Every line in the data below from the one containing "cell length a: 3.496 angstrom" down to the one containing "longest Bi bond", both included, must be retyped exactly; no other line is to appear.

+ + + + + + +

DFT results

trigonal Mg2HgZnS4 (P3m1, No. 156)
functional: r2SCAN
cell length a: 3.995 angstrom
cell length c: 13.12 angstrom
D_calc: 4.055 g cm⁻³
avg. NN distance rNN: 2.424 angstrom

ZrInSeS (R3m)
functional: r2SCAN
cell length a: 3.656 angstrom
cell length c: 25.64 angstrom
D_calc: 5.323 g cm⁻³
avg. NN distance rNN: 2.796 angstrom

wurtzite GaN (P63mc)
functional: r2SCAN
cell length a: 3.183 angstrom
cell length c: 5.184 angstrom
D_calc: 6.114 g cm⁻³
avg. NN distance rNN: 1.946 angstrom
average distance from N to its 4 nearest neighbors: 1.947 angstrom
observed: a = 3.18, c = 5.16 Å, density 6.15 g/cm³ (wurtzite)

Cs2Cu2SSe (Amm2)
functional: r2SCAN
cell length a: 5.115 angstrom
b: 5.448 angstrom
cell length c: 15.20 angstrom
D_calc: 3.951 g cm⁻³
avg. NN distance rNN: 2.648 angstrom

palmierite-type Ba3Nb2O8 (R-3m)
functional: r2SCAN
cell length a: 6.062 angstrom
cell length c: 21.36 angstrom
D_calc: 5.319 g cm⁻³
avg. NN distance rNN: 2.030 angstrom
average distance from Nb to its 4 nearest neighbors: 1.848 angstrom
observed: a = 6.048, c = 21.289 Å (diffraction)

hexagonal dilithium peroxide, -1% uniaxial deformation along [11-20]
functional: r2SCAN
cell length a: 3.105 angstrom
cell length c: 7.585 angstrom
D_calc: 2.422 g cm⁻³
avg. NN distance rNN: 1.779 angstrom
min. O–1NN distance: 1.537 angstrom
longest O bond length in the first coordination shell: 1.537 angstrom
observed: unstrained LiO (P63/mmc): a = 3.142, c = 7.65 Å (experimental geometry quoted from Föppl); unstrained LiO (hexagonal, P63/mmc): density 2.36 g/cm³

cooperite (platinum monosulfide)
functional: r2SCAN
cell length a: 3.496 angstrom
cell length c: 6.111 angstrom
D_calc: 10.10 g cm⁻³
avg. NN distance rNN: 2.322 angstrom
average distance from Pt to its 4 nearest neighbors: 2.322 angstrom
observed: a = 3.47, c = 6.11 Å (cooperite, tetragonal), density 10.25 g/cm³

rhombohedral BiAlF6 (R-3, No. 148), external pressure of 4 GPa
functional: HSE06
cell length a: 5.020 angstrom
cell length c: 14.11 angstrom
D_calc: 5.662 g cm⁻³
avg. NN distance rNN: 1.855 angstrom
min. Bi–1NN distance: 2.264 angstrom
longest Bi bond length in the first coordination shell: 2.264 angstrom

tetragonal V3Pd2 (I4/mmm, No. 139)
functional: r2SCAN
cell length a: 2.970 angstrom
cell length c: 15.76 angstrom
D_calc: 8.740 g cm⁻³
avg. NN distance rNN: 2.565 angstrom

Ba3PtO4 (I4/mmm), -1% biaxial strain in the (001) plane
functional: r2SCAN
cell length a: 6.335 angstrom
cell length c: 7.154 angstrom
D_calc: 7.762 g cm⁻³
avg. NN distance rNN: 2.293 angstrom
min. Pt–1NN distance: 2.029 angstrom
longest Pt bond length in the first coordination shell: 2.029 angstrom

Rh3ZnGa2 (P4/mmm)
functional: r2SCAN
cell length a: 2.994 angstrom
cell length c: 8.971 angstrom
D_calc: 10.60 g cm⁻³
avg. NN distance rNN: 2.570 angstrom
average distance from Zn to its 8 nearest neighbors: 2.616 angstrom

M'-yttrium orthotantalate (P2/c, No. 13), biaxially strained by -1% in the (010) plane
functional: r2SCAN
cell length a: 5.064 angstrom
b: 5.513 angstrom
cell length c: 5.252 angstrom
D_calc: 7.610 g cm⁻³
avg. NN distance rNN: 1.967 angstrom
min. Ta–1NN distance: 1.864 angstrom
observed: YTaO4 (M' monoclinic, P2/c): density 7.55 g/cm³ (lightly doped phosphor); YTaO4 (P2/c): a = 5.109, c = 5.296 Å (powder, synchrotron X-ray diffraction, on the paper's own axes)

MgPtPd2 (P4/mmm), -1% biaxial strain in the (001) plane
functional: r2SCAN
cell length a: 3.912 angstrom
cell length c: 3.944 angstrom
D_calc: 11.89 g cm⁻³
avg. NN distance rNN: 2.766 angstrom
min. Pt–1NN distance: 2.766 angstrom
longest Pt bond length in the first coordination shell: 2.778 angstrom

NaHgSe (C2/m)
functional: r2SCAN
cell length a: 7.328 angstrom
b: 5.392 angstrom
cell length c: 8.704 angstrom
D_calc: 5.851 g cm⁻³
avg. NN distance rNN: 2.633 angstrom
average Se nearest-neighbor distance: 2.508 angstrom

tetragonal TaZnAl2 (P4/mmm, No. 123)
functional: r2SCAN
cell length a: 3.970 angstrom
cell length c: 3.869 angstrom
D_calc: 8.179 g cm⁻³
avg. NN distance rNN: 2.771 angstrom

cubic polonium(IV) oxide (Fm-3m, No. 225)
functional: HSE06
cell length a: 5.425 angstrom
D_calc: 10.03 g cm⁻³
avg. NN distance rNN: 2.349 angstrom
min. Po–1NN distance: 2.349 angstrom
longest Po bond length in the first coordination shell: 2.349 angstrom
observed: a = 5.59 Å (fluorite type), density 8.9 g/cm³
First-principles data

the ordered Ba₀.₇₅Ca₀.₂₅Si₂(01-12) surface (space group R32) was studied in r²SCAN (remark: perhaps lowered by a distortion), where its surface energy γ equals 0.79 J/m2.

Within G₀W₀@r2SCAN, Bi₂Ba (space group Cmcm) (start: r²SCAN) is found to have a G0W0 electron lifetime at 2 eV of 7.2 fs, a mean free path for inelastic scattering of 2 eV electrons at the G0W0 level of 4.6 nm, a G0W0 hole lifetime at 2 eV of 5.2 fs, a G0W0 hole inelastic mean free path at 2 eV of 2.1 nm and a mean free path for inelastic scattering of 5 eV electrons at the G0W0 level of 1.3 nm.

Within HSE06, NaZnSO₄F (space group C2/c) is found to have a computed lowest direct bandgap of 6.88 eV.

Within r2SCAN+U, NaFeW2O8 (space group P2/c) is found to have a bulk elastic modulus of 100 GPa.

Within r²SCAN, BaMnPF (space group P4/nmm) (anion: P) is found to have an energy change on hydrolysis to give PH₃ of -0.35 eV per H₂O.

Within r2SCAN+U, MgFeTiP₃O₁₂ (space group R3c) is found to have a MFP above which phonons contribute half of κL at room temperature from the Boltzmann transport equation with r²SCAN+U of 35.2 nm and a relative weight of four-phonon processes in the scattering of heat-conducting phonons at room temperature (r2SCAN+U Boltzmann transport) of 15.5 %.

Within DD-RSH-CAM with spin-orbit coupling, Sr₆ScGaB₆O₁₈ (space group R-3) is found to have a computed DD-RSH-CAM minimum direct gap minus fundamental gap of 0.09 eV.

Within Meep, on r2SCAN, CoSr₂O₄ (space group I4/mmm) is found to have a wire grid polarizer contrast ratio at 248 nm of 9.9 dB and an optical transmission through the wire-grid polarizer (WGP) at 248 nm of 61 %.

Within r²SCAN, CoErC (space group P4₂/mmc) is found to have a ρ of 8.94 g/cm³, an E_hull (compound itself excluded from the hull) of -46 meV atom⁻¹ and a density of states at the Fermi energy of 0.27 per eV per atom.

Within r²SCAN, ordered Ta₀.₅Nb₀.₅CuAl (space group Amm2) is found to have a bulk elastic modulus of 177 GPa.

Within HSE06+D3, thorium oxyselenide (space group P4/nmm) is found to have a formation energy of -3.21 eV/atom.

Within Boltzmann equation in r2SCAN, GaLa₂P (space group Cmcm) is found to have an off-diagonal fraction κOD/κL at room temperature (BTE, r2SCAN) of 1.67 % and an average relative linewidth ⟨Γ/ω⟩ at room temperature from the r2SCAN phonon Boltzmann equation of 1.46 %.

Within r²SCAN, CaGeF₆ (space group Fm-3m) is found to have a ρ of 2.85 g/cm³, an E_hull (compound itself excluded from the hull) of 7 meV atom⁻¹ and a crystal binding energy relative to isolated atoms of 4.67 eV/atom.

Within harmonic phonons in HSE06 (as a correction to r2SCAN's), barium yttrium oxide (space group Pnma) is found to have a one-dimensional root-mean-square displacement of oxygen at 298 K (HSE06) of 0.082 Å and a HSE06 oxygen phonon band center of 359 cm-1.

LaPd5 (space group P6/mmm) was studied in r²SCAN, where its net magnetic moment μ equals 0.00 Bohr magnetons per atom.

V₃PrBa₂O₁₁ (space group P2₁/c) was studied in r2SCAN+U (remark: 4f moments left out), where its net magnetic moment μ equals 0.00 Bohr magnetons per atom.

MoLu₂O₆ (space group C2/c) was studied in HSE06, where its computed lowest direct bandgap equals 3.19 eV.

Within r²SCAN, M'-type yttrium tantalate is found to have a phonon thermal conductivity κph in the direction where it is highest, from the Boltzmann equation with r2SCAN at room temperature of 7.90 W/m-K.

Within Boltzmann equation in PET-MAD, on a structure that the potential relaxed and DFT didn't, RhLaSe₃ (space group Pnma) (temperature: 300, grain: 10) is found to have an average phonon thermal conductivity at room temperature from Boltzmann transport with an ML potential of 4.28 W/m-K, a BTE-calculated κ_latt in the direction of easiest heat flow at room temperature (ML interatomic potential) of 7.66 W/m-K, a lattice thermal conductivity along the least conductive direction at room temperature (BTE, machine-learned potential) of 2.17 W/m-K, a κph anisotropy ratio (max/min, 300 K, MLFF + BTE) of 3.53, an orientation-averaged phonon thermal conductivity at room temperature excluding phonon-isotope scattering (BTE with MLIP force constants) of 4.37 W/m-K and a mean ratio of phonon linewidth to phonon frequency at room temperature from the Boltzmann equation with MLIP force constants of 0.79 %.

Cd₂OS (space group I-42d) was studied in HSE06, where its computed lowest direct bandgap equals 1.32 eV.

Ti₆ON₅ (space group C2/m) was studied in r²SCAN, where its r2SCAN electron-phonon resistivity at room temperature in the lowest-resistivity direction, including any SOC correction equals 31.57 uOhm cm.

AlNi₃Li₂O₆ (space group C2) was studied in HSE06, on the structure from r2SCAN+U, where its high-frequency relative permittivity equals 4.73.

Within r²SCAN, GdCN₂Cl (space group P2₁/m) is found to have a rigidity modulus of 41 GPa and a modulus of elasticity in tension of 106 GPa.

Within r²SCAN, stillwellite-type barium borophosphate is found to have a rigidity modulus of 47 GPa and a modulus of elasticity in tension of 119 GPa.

+ + + + + + +

**ANSWER AREA:**
cell length a: 3.496 angstrom
cell length c: 6.111 angstrom
D_calc: 10.10 g cm⁻³
avg. NN distance rNN: 2.322 angstrom
average distance from Pt to its 4 nearest neighbors: 2.322 angstrom
observed: a = 3.47, c = 6.11 Å (cooperite, tetragonal), density 10.25 g/cm³

rhombohedral BiAlF6 (R-3, No. 148), external pressure of 4 GPa
functional: HSE06
cell length a: 5.020 angstrom
cell length c: 14.11 angstrom
D_calc: 5.662 g cm⁻³
avg. NN distance rNN: 1.855 angstrom
min. Bi–1NN distance: 2.264 angstrom
longest Bi bond length in the first coordination shell: 2.264 angstrom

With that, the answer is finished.